* _EXERCISE DIRECTIONS_
List every person named in the article on Gulf seafood inspections, including its byline, in order of appearance.

* _PASSAGE_
* * * * * * * * *

By Vilma Cajigas     Jun 15, 2010 in Food
While consumer confidence in Gulf water seafood declines, the National Oceanic and Atmospheric Administration (NOAA) and the US Food and Drug Administration (FDA), in collaboration with Gulf State regulatory agencies, intensify seafood inspections.
“Combining the expertise of NOAA and FDA is the best way to use our scientific abilities to help the American people in this emergency," said NOAA administrator, Dr. Jane Lubchenco.
The FDA continues to support NOAA’s fishery area closures which began May 2 and encompass 32 percent of federal waters, as well as a five-nautical-mile precautionary area surrounding the known affected areas.
A seafood sampling and inspection plan, put into effect by NOAA shortly after the BP oil spill, collects and test both commercial and recreational seafood caught in areas not yet affected by the oil spill. If oil compounds are found in the fish, NOAA will consider expanding the already closed areas.
“It is important to coordinate seafood surveillance efforts on the water, at the docks and at seafood processors to ensure seafood in the market is safe to eat” said Commissioner of Food and Drugs, Margaret Hamburg, MD.

* * * * * * * * *

* _DATASET SECTION_
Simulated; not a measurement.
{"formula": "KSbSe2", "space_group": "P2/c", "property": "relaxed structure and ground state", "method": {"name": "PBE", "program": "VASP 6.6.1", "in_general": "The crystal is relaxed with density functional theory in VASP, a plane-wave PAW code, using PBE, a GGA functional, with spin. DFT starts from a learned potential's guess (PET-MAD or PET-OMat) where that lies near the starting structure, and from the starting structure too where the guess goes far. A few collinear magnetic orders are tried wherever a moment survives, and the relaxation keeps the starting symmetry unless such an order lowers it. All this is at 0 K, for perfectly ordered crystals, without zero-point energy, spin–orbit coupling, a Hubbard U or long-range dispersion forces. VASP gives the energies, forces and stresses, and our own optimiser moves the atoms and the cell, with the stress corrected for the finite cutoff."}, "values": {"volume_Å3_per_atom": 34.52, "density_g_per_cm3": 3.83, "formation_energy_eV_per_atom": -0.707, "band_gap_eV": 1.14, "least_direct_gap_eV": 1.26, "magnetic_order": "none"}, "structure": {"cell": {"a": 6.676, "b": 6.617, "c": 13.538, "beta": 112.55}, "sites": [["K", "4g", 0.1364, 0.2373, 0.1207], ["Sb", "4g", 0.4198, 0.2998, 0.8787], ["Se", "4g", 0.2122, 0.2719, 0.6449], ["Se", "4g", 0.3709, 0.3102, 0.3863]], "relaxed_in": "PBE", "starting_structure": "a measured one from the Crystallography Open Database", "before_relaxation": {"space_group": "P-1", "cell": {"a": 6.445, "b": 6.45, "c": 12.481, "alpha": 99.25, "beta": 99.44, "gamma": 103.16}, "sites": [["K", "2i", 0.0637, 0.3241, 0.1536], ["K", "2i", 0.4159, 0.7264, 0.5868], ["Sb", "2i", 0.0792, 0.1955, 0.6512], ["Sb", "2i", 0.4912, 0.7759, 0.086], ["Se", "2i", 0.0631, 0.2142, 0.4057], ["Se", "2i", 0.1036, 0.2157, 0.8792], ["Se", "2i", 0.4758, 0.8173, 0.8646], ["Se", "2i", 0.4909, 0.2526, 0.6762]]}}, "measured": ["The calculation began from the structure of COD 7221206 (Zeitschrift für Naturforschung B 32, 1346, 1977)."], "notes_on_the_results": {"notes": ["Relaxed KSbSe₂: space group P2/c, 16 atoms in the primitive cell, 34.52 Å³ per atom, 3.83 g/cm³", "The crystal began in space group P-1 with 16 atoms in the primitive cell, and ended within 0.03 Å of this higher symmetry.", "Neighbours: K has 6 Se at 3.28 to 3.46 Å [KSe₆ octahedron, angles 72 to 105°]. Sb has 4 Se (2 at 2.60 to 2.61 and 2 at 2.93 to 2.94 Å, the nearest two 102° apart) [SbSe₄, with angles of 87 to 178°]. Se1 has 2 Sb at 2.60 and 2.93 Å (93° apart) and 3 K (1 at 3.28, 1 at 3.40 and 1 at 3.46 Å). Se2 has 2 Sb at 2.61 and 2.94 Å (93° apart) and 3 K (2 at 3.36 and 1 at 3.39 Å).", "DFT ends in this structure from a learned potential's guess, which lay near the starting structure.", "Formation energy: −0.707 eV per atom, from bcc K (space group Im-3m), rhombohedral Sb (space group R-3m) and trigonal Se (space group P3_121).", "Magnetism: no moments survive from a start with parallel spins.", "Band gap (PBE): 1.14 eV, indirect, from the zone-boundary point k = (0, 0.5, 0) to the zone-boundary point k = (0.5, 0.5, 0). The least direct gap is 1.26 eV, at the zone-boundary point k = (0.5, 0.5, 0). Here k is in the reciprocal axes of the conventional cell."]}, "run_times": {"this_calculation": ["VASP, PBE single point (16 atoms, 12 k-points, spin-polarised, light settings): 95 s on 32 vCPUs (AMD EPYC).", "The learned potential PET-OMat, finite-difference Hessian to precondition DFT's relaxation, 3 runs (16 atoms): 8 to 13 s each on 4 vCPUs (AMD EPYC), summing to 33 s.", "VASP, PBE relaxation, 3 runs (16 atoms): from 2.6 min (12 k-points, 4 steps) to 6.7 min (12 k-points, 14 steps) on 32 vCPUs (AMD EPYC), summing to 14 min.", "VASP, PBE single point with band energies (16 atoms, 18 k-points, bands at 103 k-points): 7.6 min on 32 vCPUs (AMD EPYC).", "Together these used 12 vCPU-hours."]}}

* * * * * * * * *

* _ANSWER SECTION_
Vilma Cajigas, Dr. Jane Lubchenco, and Margaret Hamburg, MD.